The Douglas Card will continue to be a key marketing instrument in future, one of the most successful customer cards in German retailing. There are now more than 6.0 million card holders across Europe, and this figure is rising. The range of services linked to the DOUGLAS Card is to be consistently expanded and supplemented in the coming years, thus continuing to strengthen the already high degree of customer loyalty and satisfaction.
In the Books division, the focus remains on expanding the Thalia Group’s excellent position on the German, Austrian and Swiss markets. The 18 Grüttefien locations and the traditional Wagner’sche bookstores will contribute to this. The Thalia Group acquired participating interests in these companies as of October 1, 2006. Around 20 new stores are also due to open their doors in fi scal year 2006/07. Expansion opportunities also exist in the acquisition of well-established local or regional bookstores that meet Thalia’s high quality standards.
In addition to expanding sales space, the Thalia Group also sees solid prospects for growth in the further extension of its ancillary lines such as audio books and paper articles (paper, stationery, and gift articles related to books). The expansion of “Thalia” to a strong umbrella brand has top priority in fiscal years 2006/07 and 2007/08. In marketing, the media mix will be extended to include radio advertising. The Thalia gift card, which can also be used for Internet orders, is enjoying increasing popularity and is to be further promoted. The multi-channel concept will also be further expanded; a competent Internet presence is an increasingly significant growth-promoting factor in book retailing. For this reason, the stationary book retailing is to be linked more closely to Internet book sales.
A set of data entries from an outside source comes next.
Compound  Space group  System  Theory  Remark  Result
EuTeO4  Cmce  neutral O vacancy, O-rich  ML-DFT (r2SCAN)  -  E_form 1.63 eV
a-Ge0.59Zn0.28Mg0.13O1.59  -  -  ML-r2SCAN+rVV10  a learned potential made the glass  formation energy E_f -1.84 eV atom⁻¹
Pr3SbSe3  R3c, No. 161  H interstitial (H_i)  an ML model of the study of a defect (r2SCAN+rVV10, against HSE06's band edges)  further charges may be stable  ΔH_f of the defect at E_F = E_VBM + E_g/2 in its most favorable growth limit 1.32 eV
Cs8SnSb4  Fd-3m, No. 227  (311)-oriented surface  ML-DFT (r2SCAN)  -  surface energy per unit area 0.19 J/m²
a-Hf0.39Sr0.38La0.2Si0.03O1.52  -  -  ML-r2SCAN+rVV10  a learned potential made the glass  formation energy E_f -3.54 eV atom⁻¹
strontium metaantimonate  P-31m, No. 162  Sr vacancy migration, ion charge: 2, path: the easiest  ML-r2SCAN on a learned potential's paths  -  diffusion barrier 2.66 eV
CsRb4F5  C2/m  Ca on Rb's site  ML-r2SCAN with HSE06 band edges  further charges may be stable  (0/-) charge transition level above the VBM 7.67 eV
Ba4CaCu2O6(CO3)  Amm2, No. 38  -  ML-r2SCAN+U+rVV10  -  shear modulus μ 38.4 GPa
Fm-3m Th(100) on R3m InSe(0001)  -  -  ML-r2SCAN+rVV10 with HSE06 band edges  this method failed a lab check  n-type Schottky barrier 0.72 eV
CaY2Te4  P2/m  interstitial H  an ML model of the study of a defect (r2SCAN+rVV10, against HSE06's band edges)  further charges may be stable  ΔH_f of the defect at E_F = E_VBM + E_g/2 in its most favorable growth limit 1.59 eV
ordered Ga0.25In0.75As  P1, No. 1  As vacancy (VAs), at the allowed chemical potentials that minimize its formation energy  ML-r2SCAN with HSE06 band edges  further charges may be stable  energy of defect formation with the Fermi level at the gap centre 1.75 eV
a-Sn0.4In0.31Si0.29O1.845  -  -  ML-r2SCAN+rVV10  a learned potential made the glass  modulus of elasticity in tension 99 GPa
BeMgGe2As4  I-4, No. 82  -  ML-r2SCAN+rVV10  -  E_f -0.24 eV atom⁻¹
wurtz-stannite Ag2ZnSiS4  -  -  ML-hybrid DFT (HSE06)  -  optical permittivity ε_opt 5.40
ScNi3  Pm-3m, No. 221  (310)-oriented surface  ML-BEEF-vdW, on RPBE's structures  -  adsorption energy ΔE_ads of OH calculated with the BEEF-vdW functional -1.47 eV
Zr2Nb2C3  R-3m, No. 166  -  ML-DFT (r2SCAN)  -  E_f -0.83 eV atom⁻¹
Y2PdPt  P-62m, No. 189  -  ML-DFT (r2SCAN)  -  shear modulus μ 31.1 GPa
CaMgVO4  Cmcm, No. 63  (100)-oriented surface, from the bulk band edges  ML-DFT (r2SCAN)  -  ionisation energy 3.88 eV
ML GaSe/Os(10-10) interface  -  -  ML-r2SCAN+rVV10 with HSE06 band edges  this method failed a lab check  n-type Schottky barrier 0.99 eV
crystalline GaRu gate electrode on a-Al2O3  -  -  ML-DFT (r2SCAN)  a learned potential made the glass; this method failed a lab check  Φ_m,eff 4.52 eV
Al3InO  P63/mmc  -  ML-DFT (r2SCAN)  -  shear modulus μ 28.0 GPa
Ca2TiPt3Si4  P-4m2, No. 115  -  ML-DFT (r2SCAN)  -  shear modulus μ 46.2 GPa
VFe9Si3P2W  P-6m2, No. 187  (0001)-oriented surface  ML-DFT (r2SCAN)  -  surface energy per unit area 2.03 J/m²
a-As16Sb18Se66  -  -  ML-r2SCAN+D3  a learned potential made the glass  estimated gap without tail states 1.34 eV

In the Jewelry division, the focal point continues to be the expansion of the Christ brand. The goal is to further extend its market leadership in Germany and to firmly establish Christ as the most popular source of fashionable jewelry and attractive watches in the medium to upper price ranges. As a result, Christ will hone its market profile through a stronger diversification of its store concepts; it will also improve the suitability of its products and store layouts to meet the desires of its local customers. Feature showcases are being planned to improve the visual presentation of the goods in the stores. Stores will be given a more open design, enticing customers to stay and look around. Christ is planning to open five to ten new stores each year in 2006/07 and 2007/08. A large number of Christ jewelry stores will also be outfitted with a new, contemporary look.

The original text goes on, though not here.